Working for a couple of years already, I have learned a few things that have helped me along the way, and that I thought I would share. I have had two full time jobs and in both of them I was in the fast track for promotions. I am naturally a very responsible person and generally inclined to do the right thing no matter how painful or boring it is and I know that helped me being perceived well and trusted above my peers most of the times, but I have also identified a few behaviours that have also helped me along the way.
Being organised, neat and snappy is not overrated
If you want to stand a chance for that (early) promotion and be considered a high performer, you don’t only have to deliver on your tasks but you also need to look like you can handle your job plus the one of your direct manager – literally. Therefore, looking organised, neat and just being snappy in doing things and acting and reacting quick is an absolute must. You are not supposed to deliver big or important tasks very fast and badly, there are things that just take their time, but being snappy is best showed in how fast you learn something, delivering small tasks quickly, reacting to things quickly, being proactive so that you can give an impression of being able to solve things well and fairly quickly and being able to handle pretty much anything that comes your way.
Read all that comes in to your hands/in front of your eyes
You need to be knowledgeable or at least look like you are. And there is no better way of doing it then by reading more than everyone else. Whatever company material you have available, Google search for pretty much anything you need to know. Don’t just ask people around you, first do your part and read and get an understanding of the subject and then soak in further knowledge from those around you.
Always underpromise and overdeliver
This is the golden rule when it comes to client interactions, but it is not only applicable to that relationship, but also to how you work with your team/manager, and generally in life. Never ever overpromise. This will always come back and bite you in the bum. And I know a lot about that. After joining my current company, I was “thrown” in a client account that was the king of being overpromised and always get under deliveries. This account was for a long time in emergency mode, with everyone running around and trying to solve things and build things that we did not even have capability for. And this has caused wounds that are not closed even now, after the project they needed was finally delivered, a year after it was initially promised.
Get your time management ability on point
Super important organisational and time management tip: stay on top of your inbox and your calendar. Don’t get lost in it and make sure it is you managing your inbox and not the other way around. Learn to quickly identify senders, people, groups and know on which emails you need to spend time and read carefully, and on which not. If you keep getting distracted and reading for long, slow minutes the same 10 daily emails about something that does not even directly concern you, it’s bad. It’s a sign that you have no idea what you do, what you should pay attention to and what not. You can’t clutter your mind and time with useless information so you better learn how to categorise and prioritize accordingly. Apart from basic inbox management, make sure that you know how to organise your time, identify quick wins that you can quickly deliver on and take them out of your way and pour time into the big, chunky, important tasks.
Meeting minutes are important
I have only come across this concept in my second job.

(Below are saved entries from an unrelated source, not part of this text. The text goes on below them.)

First-principles data

## N adatom on clean InP(110), coverage 0.68 per nm²
r²SCAN+rVV10 results
remark: a bond of the surface opens
shortest bond from adsorbate N to surface In: 2.11 Å
shortest bond from adsorbate N to surface P: 1.65 Å

## SiMe2(NMe2)2 adsorbed on bare bixbyite In2O3(111), coverage 0.56 per nm², intact
r²SCAN+rVV10 results
shortest bond from adsorbate N to surface In: 2.42 Å
largest change in Si-N bond length on adsorption: 0.103 Å
largest change in C-N bond length on adsorption: 0.041 Å
largest change in Si-C bond length on adsorption: -0.018 Å

## NH3 adsorbed on bare InAs(110), coverage 0.64 per nm², intact
r²SCAN+rVV10 results
shortest bond from adsorbate N to surface In: 2.34 Å
largest change in N-H bond length on adsorption: 0.008 Å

{"formula": "In3GaSe3S", "case": "free-standing 2D crystal, +1.5% biaxial strain in its plane", "xc": "PBEsol", "remark": "doubtful", "direction-averaged hole mass m_h (harmonic mean) [m0]": 3.020}
{"formula": "HgZnSSe", "sg": "R3m", "case": "-1.2% uniaxial strain along [0001]", "xc": "PBEsol", "mean ε_trans [%]": 0.425}
{"formula": "fresnoite (Ba2TiSi2O8)", "xc": "LDA", "calculated band gap [eV]": 4.05}
{"formula": "InGaN2", "sg": "P-6m2", "xc": "r2SCAN", "density ρ [g/cm3]": 6.696, "mean distance to the closest neighbouring atom [Å]": 2.063, "a [Å]": 3.573, "length of lattice vector c [Å]": 4.769, "average distance from the Ga site to its 5 nearest neighbors [Å]": 2.191}
{"formula": "wurtzite ZnS", "case": "-0.75% biaxial strain in the (10-10) plane", "xc": "Stillinger-Weber (force field)", "cell volume per atom [Å^3/atom]": 19.6, "measured": "unstrained ZnS (P63mc): volume = 19.81 Å³/atom (diffraction)"}
{"formula": "Si2C3", "sg": "I-4m2", "case": "-1.2% uniaxial strain along [001]", "xc": "GFN1-xTB (tight binding)", "ΔE vs. the undeformed cell [meV/atom]": 1.415, "applied uniaxial stress (σ > 0 for tension) [GPa]": -3.738}
{"formula": "Hf3C2N", "sg": "C2/m", "case": "+0.75% biaxial strain in the (010) plane", "xc": "r2SCAN", "cell volume per atom [Å^3/atom]": 12.3}
{"formula": "TaWN2", "sg": "P3m1", "case": "+1.6% biaxial strain in the (0001) plane", "xc": "r2SCAN+rVV10", "density of states within about 0.2 eV of the Fermi energy [states/eV per atom]": 0.580}
{"formula": "NaScNb2O6", "sg": "P4/mmm", "xc": "PBE", "cell volume per atom [Å^3/atom]": 12.6}
{"formula": "In3Sn", "sg": "Cmmm", "case": "+1.5% biaxial strain in the (010) plane, other dimensions held", "xc": "PET-OMAD-S (machine-learned potential)", "remark": "doubtful: it relaxed to a cell whose proportions differ from the given one's by over 8%", "ΔE vs. the undeformed cell [meV/atom]": 3.164, "mean in-plane stress (negative in compression) [GPa]": 1.259}
{"formula": "Y4Sb2Te3", "sg": "P-43m", "case": "at 8 GPa", "xc": "r2SCAN", "cell volume per atom [Å^3/atom]": 33.9}
{"formula": "hexagonal Ni2In", "sg": "P63/mmc", "case": "at 6 GPa", "xc": "LDA", "density of states within about 0.2 eV of the Fermi energy [states/eV per atom]": 0.655}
crystal  system  theory  remark  coverage-induced shift of the transition-state energy from its clean-surface value, both relative to the gas phase [eV]
the reaction RuO4* → RuO3* + O* on Ru(0001) precovered with 7.9 CO per nm²  1.02 nm² cell  r²SCAN+rVV10//rev-vdW-DF2  the same calculation in rev-vdW-DF2 missed its lab check on clean surfaces' barriers; the clean surface's value is doubtful; the top lies below the separated reactants or products  1.12
reaction Mo(CH2CHCH2)Cp(CO)2* → Mo(CH2CHCH2)(CO)2* + (Cp)* on Mo(110) precovered with 4.6 H per nm²  in-plane cell area 1.75 nm²  r²SCAN+rVV10//rev-vdW-DF2  the same calculation in rev-vdW-DF2 missed its lab check on clean surfaces' barriers; DFT didn't follow the whole path; the clean surface's value is doubtful  0.41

DFT results

We ran GGA-PBE on AgBiO2 in C2/c and found that its E_f is -0.68 eV atom⁻¹.

We ran r²SCAN on Sc3In2N5 in I4/mmm (remark: doubtful: it includes the strain energy of another functional's geometry) and found that its E_f is -1.29 eV atom⁻¹.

Calculated properties

[HSE06 hybrid DFT] rhombohedral CrAgSe2 (space group R3m, rhombohedral): calculated Eg = 1.25 eV [experiment: band gap 0.5 eV (ordered layered phase, single crystal, optical conductivity from reflectivity)]
[r2SCAN meta-GGA] orthorhombic Cd2PdLa (space group Cmcm, orthorhombic): calculated Eg = 0.00 eV
[r2SCAN meta-GGA] CaBiO2Br (space group I4mm): calculated Eg = 2.71 eV
[r2SCAN meta-GGA] hexagonal NiCaAsH2 (space group P63/mmc, hexagonal): calculated Eg = 0.00 eV
[r2SCAN+rVV10] cubic MgRbBO3 (space group P213, cubic): calculated Eg = 5.09 eV
[DD-r2SCANH with spin-orbit coupling] tetragonal CaZnS4C4N4 (space group I-4, tetragonal): calculated Eg = 6.04 eV
[HSE06 hybrid DFT] tetragonal SnInF5 (space group P4, tetragonal): calculated Eg = 4.42 eV
[r2SCAN+rVV10] NaLiZnBr4 (space group Pna21): calculated Eg = 4.41 eV
[HSE06 hybrid DFT] cubic PdTiGe (space group F-43m, cubic): calculated Eg = 0.99 eV
[vdW-DF3-opt2] TiO2(B) (space group C2/m, monoclinic): calculated Eg = 2.77 eV [experiment: band gap 3.0 eV (TiO2 (B), n-type)]
[r2SCAN+rVV10] tetragonal CdHgGeTe4 (space group I-4, tetragonal): calculated Eg = 0.53 eV
[HSE06 hybrid DFT] trigonal In2CuLiO4 (space group P-3m1, trigonal): calculated Eg = 1.79 eV
[HSE06 hybrid DFT] KGeBrCl2 (space group Pna21): calculated Eg = 3.02 eV
[r2SCAN meta-GGA] KTa(PO4)2 (space group C2/c): calculated Eg = 4.07 eV
[HSE06 hybrid DFT] rhombohedral TlSbTe2 (space group R-3m, rhombohedral): calculated Eg = 0.33 eV
[HSE06 hybrid DFT] double perovskite CaBa2TeO6: calculated Eg = 5.36 eV
[r2SCAN+rVV10] RbTlCl (space group Pmma): calculated Eg = 0.00 eV
[HSE06 hybrid DFT] monoclinic AlNCl4 (space group C2/m, monoclinic): calculated Eg = 4.33 eV
[evGW0] trigonal Rb2KH6B (space group P3m1, trigonal): calculated Eg = 6.41 eV
[r2SCAN meta-GGA] Tl4V2O7 (space group P-3m1): calculated Eg = 2.66 eV
[r2SCAN+rVV10] TlNi2S3 (space group P-3m1): calculated Eg = 0.33 eV
[r2SCAN meta-GGA] orthorhombic RuTiH3 (space group Cmcm, orthorhombic): calculated Eg = 0.00 eV
[HSE06 hybrid DFT] FeRuP8 (space group C2): calculated Eg = 1.73 eV
[DD-RSH-CAM with spin-orbit coupling] chalcopyrite GaCuSe2: calculated Eg = 1.80 eV [experiment: band gap 1.7 eV (experimental value quoted from Samanta)]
Computed values

(100) Zn4Te3S surface (P-43m) by r2SCAN meta-GGA → specific surface energy 0.45 J m-2
SnIn10S14 (Pm) by HSE06 hybrid DFT → calculated bandgap energy 1.67 eV
V4Mn3Cs3O16 (P-1), temperature: 300 by Boltzmann equation in the hybrid HSE06 (remark: without scattering by spins) → HSE06-BTE ⟨κ_l⟩ at 300 K 0.85 W m⁻¹ K⁻¹, LTC in the most thermally resistive direction at 300 K from the phonon Boltzmann equation at the HSE06 level 0.41 W m⁻¹ K⁻¹, ratio of largest to smallest principal lattice thermal conductivity at 300 K from the phonon Boltzmann equation at the HSE06 level 3.00
CsCl-type cesium auride (Pm-3m) by r2SCAN meta-GGA → net magnetization 0.00 μB per atom
BeHgS2 (I-42d) by strained cells' levels (r²SCAN, without spin-orbit coupling) → DP constant for holes 1.2 eV
Co2TmGe2 (I4/mmm) by r2SCAN meta-GGA → theoretical density 9.38 g/cm³, energy relative to the most stable decomposition products -55 meV atom⁻¹, total density of states (TDOS) at E_F 0.34 per eV per atom
SrNb2O6 (Pnma), (101) surface by r2SCAN meta-GGA → specific surface energy 0.95 J m-2
orthorhombic indium monosulfide by r²SCAN+rVV10 → shear modulus μ 22 GPa, Young's modulus E 54 GPa
Cd3Se2S (Cc) by HSE06 hybrid DFT → calculated smallest direct band-gap energy E_g,dir 1.65 eV, calculated band gap in the presence of spin-orbit coupling 1.55 eV
MoGdO4Cl (C2/m) by HSE06 hybrid DFT (remark: without scattering by spins) → 300 K lattice thermal conductivity (LTC) along a from the Peierls–Boltzmann equation using HSE06 1.87 W m⁻¹ K⁻¹, bb component of the lattice thermal conductivity tensor at 300 K (BTE with HSE06 force constants) 1.74 W m⁻¹ K⁻¹, lattice part of the thermal conductivity parallel to c at 300 K (Boltzmann transport theory, HSE06 hybrid DFT) 1.98 W m⁻¹ K⁻¹, κ_L,avg (300 K, isotopically pure, BTE, HSE06) 1.91 W m⁻¹ K⁻¹, largest eigenvalue of the κ_l tensor at 300 K (HSE06 + BTE) 2.20 W m⁻¹ K⁻¹
NiEr2S (R-3m), spin-orbit: if heavy by isotropic Eliashberg theory in r²SCAN → T_c (iso. Eliashberg, r2SCAN, incl. any SOC correction) 2.4 K
iron oxyfluoride (FeOF) (P42/m) by r²SCAN+U → maximum local magnetic moment 3.88 μ_B, magnetic polarization J 0.00 T, energy of the lowest non-ferromagnetic order relative to the ferromagnetic state -213 meV per magnetic atom [observed: FeOF (P42/mnm): ordered moment 4.8 μB (for Fe, 4.2 K)]
Bi2O5B (Cmc21) by r2SCAN meta-GGA → avg. imaginary dielectric constant from band-to-band transitions (800–2500 nm) 4.9, ⟨σ_abs⟩/V over the 700–1350 nm band for a small sphere in H₂O 13.6 μm² per μm³, ⟨σ_abs⟩/V over the 400–700 nm band for a small sphere in H₂O 9.2 μm² per μm³
wurtsalt ZrZnN2 by r2SCAN meta-GGA → heat of formation -1.12 eV per atom
(211) Zn3CdO4 surface (P-43m) by r²SCAN+rVV10 → specific surface energy 1.41 J m-2
RhMg3La (P21/m) by r2SCAN meta-GGA → heat of formation -0.37 eV per atom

In my first job, taking and sharing call minutes after each client call did not really make sense. But with my current consulting role, I am supporting my clients on an ongoing basis and we both undergo a project, which means that there are actions that each of us has to take and deliver on, there are decisions that are being taken or discussed, and it is extremely important to document that and hold both sides accountable.
I think I could go on with a few more things, but these are the first ones that came into mind at first and that I consider as a basis for a good start. I am not claiming to be the best professional around, or having crazy experience, but I’ve done a few things well and I believe if you apply any of the tips above, it will only do you well and it will help you be better at work.